If I have force, or any function f(z), I was told that I can assume it to be constant only in the interval dz.

However, in this case, I had to calculate the work done by the spring force as a function of y

img_20170218_162826_01-min-jpg.113388.jpg


Over here, I assumed the spring force, which is a function of its elongation x (F = -kx) to be constant in the interval dy and integrated and this gave me the correct answer

I want to know why the error vanished over here. Shouldn't spring force only be constant in the interval dx and not dy?

I also want to know, in general, if I have a function, how to decide whether it is constant in some particular interval/in which cases the error will vanish as I take the limit and integrate. Or are forces/functions constant for any infinitesimal intervals such as Rdθ, dy/cosθ, dz etc etc.?
It depends whether the derivative is bounded. If it is, we can approximate the function in the vicinity of a point using the Taylor expansion: f(x+dx)=f(x)+f'(x)dx+... So for small dx f(x+dx) is approximately f(x). But this will not work for x ln(x) in the vicinity of 0.
 
haruspex said:
It depends whether the derivative is bounded. If it is, we can approximate the function in the vicinity of a point using the Taylor expansion: f(x+dx)=f(x)+f'(x)dx+... So for small dx f(x+dx) is approximately f(x). But this will not work for x ln(x) in the vicinity of 0.

I understand that I can assume f(x) to be constant in the interval [x, x+dx), but in my case, I have assumed it to be constant in an unrelated interval [y,y+dy) and still gotten the correct answer. I want to know why, and if I can, in general, assume any function to be constant in any infinitesimal interval such as Rdθ, dy/cosθ, dz etc
 
EddiePhys said:
I understand that I can assume f(x) to be constant in the interval [x, x+dx), but in my case, I have assumed it to be constant in an unrelated interval [y,y+dy) and still gotten the correct answer.
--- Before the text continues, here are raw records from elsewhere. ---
{"compound": "rhombohedral Zn3Ga4Al", "space_group": "R-3m", "method": "r2SCAN", "interband ε2 (3 eV)": 6.8, "interband ε2 (5 eV)": 1.3}
{"compound": "monoclinic Cs2Tl2Sb", "space_group": "C2/c", "method": "r2SCAN+rVV10", "field gradient Vzz (Cs) [×10²¹ V/m²]": -2.62, "field gradient's asymmetry (Cs)": 0.88, "quadrupole coupling size (Cs) [MHz]": 0.217, "highest NQR line (Cs) [MHz]": 0.043, "field gradient Vzz (Tl) [×10²¹ V/m²]": 13.9, "field gradient's asymmetry (Tl)": 0.60}
{"compound": "Cs3Sb2(NO3)3F6", "space_group": "C2/c", "method": "r2SCAN", "energy of formation [eV per atom]": -1.58}
{"compound": "cubic Zr3Ta3N", "space_group": "Fd-3m", "method": "r2SCAN", "interband ε2 (0.5 eV)": 126, "interband ε2 (0.75 eV)": 66, "interband ε2 (1 eV)": 45, "interband ε2 (1.25 eV)": 38, "interband ε2 (1.5 eV)": 24, "interband ε2 (2 eV)": 20}
{"compound": "CsCl-type NiAl", "method": "r2SCAN", "states at the Fermi level per eV per atom of its element (Ni 3d)": 0.46, "states at the Fermi level per eV per atom of its element (Al 3p)": 0.24}
{"compound": "B2 ScZn", "method": "r2SCAN", "states at the Fermi level [per eV per atom]": 0.75}
{"compound": "cubic Rb4SrNp3O12", "space_group": "Im-3m", "method": "r2SCAN", "electron density of states mass [m_e]": 6.0, "effective density of conduction states at 300 K [per cm³]": 3.7e+20, "distance to the next conduction band of its spin [eV]": 0.00, "hole density of states mass [m_e]": 47, "effective density of valence states at 300 K [per cm³]": 8.2e+21, "distance to the next valence band of its spin [eV]": 0.00}
{"compound": "rhombohedral CaRh2TeO6", "space_group": "R3", "method": "r2SCAN with spin–orbit coupling", "valence spin splitting [meV]": 56, "conduction spin splitting [meV]": 44}
{"compound": "BaRu4Ge4", "space_group": "I4/m", "method": "r2SCAN", "quadrupole coupling size (Ru) [MHz]": 64.8, "highest NQR line (Ru) [MHz]": 19.4, "field gradient Vzz (Ge) [×10²¹ V/m²]": 13.0, "field gradient's asymmetry (Ge)": 0.53, "quadrupole coupling size (Ge) [MHz]": 61.6, "highest NQR line (Ge) [MHz]": 10.0}
{"compound": "monoclinic GeO2N", "space_group": "Pm", "method": "r2SCAN+rVV10", "energy above hull [meV/atom]": 147, "cohesive energy [eV/atom]": 4.93, "density [g/cm³]": 3.48}
{"compound": "triclinic RbMn(PO4)2", "space_group": "P-1", "method": "r2SCAN+U", "electrons per atom (filled shells, Rb 4p)": 6.0, "band centre from the valence band top (filled shells, Rb 4p) [eV]": -7.78, "electrons per atom (filled shells, Mn 3d)": 4.7, "band centre from the valence band top (filled shells, Mn 3d) [eV]": -4.35, "electrons per atom (filled shells, P 3p)": 1.0, "band centre from the valence band top (filled shells, P 3p) [eV]": -4.93}
{"compound": "Sr2Pd3Ga2", "space_group": "C2/m", "method": "r2SCAN", "volume [Å³ per atom]": 21.9}
{"compound": "Sr3Fe2(SeO3)6", "space_group": "R-3c", "method": "r2SCAN+U", "electron density of states mass [m_e]": 21, "effective density of conduction states at 300 K [per cm³]": 2.4e+21, "distance to the next conduction band of its spin [eV]": 0.00, "distance to the conduction bottom of the other spin [eV]": 0.15, "hole mass [m_e]": 19, "hole density of states mass [m_e]": 14}
{"compound": "Fe5Co", "space_group": "P2/m", "method": "r2SCAN", "mean Bader basin volume (Fe) [Å³]": 11.5, "mean Bader basin volume (Co) [Å³]": 11.8}
{"compound": "C14H10O5", "space_group": "C2/c", "method": "r2SCAN+rVV10", "volume [Å³ per atom]": 9.6}
{"compound": "cubic Ba4MnSb3O12", "space_group": "Im-3m", "method": "r2SCAN+U", "net moment [μB per atom]": 0.00}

I want to know why, and if I can, in general, assume any function to be constant in any infinitesimal interval such as Rdθ, dy/cosθ, dz etc
It is not unrelated. x and y are directly related, so you can recast f as a function of y.
 
haruspex said:
It is not unrelated. x and y are directly related, so you can recast f as a function of y.

I don't understand how being able to recast f as a function of y is relevant.
Also, can I, in general, assume a force or function to be constant in any infinitesimal interval such as Rdθ, dy/cosθ, dz etc
 
EddiePhys said:
I also want to know, in general, if I have a function, how to decide whether it is constant in some particular interval/in which cases the error will vanish as I take the limit and integrate.

The existence of a definite integral of a function does not require that the function be constant in any particular interval. The notion that a function ##f(x)## must be "constant" is small interval of length ##dx## in order for ##\int f(x) dx## to exist isn't a correct mathematical statement. The correct statement is that if ##f(x)## is continuous in the closed interval ##[a,b]## then ##\int_a^b f(x) dx## exists and can be computed, in the usual way, by using an antiderrivative. (See "The Fundamental Theorem of Calculus".)

A person trying to formulate an intuitive explanation of what "continuous" means to a child might resort to using the words that ##f(x)## is "constant" in each "infinitesimal" interval of length ##dx##, but that is a mangled description of the actual meaning of "continuous".